# Stork, An Example Programming Language, Lesson 2: Expression Parsing

### Welcome back!

For those of you just joining, Stork is an example programming language “course” designed to demonstrate the principles of programming language implementation in 10 “lessons.” This is Lesson 2 in a series of 10, so if you’re just joining now, you may want to check out lesson 1 to gear up a bit for this story.

Lesson 2 covers the basics of parsing numerical expressions using the tokenizer implemented in Lesson 1. Evaluation of these expressions will be handled in Lesson 3.

The code for this lesson is available on github under the tag lesson2, and you can follow the discussion about this lesson on reddit.

### What is Parsing?

If a programming language is a (more) convenient language humans can use to describe tasks to computers, then parsing is the process of turning a program’s tokens into sentences, or “abstract syntax trees” (ASTs), that the computer can understand. For example, consider this simple mathematical expression for the area of a circle with radius 5:

3.14159*5*5

For this program text, the tokens would be `3.14159`

, `*`

, `5`

, `*`

, `5`

, and a parser would build the following AST for it:

Clearly, parsing is essentially “sentence diagramming” for a programming language.

This lesson covers how to transform a token stream into a parse tree like the above example. Looking at parse trees — the syntactic relationships among tokens — instead of the tokens themselves will make evaluating those expressions much easier in the next lesson.

### How does Parsing Work?

Just like a sequence of different kinds of words — nouns, verbs, adjectives, etc. — make up a sentence, a sequence of different kinds of tokens make up a statement in a programming language. *Parsers* are the programs that convert a program’s tokens into ASTs that represent the semantics of that program.
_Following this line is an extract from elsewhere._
Relaxed structures: V2GaS4

A uniaxial stress strained V2GaS4 along [110]. Positive strain is tensile. Indices refer to the conventional cell of the ordered crystal (I41/amd). On the cubic axes of the simpler crystal in which V and Ga aren't told apart, [110] is of the type <100>. The atoms and the rest of the lattice relaxed, so that the only stress is the imposed one.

Parsers are a little more complex than tokenizers, but are still fairly simple. Essentially, a parser reads in tokens and interprets them as programming language statements until it runs out of tokens. If it can’t interpret a sequence of tokens as a valid statement, then that’s an error. (Such “unexpected token” errors are a common (and frustrating) source of compile errors.) This lesson covers how to build a parser for statements that evaluate simple numerical expressions, but many more statement types will be covered in this course as more features are added to Stork.

ASTs are simple trees that have tokens as their nodes. When parsing numerical expressions, the nodes of ASTs are either numbers (like `3.14159`

) or operators (like `*`

). Operators take arguments called *operands*, and so operators must be interior nodes with their operands as their children. Operands can be either number nodes or other operator nodes, recursively. Numbers are themselves values, so they have no children and are necessarily leaf nodes.

Example of Valid and Invalid Numerical Expression ASTs

#### Handling Ambiguity

Interestingly, simple numerical expressions are ambiguous, which is to say that there is more than one valid AST for a given valid numerical expression. For example, the mathematical expression for the area of a circle with radius 5 given above:

3.14159*5*5

can actually be parsed legally in two different ways:

Both ASTs are perfectly valid. In this case, both expression trees would result in the same value because multiplication is associative, but for other expressions, like `1-2-3`

, this ambiguity is unacceptable because evaluating the different ASTs would result in different answers. Programming languages define operator associativity and order of operations rules for all operators to eliminate this kind of ambiguity, but ultimately these rules boil down to following conventions taught in grade school.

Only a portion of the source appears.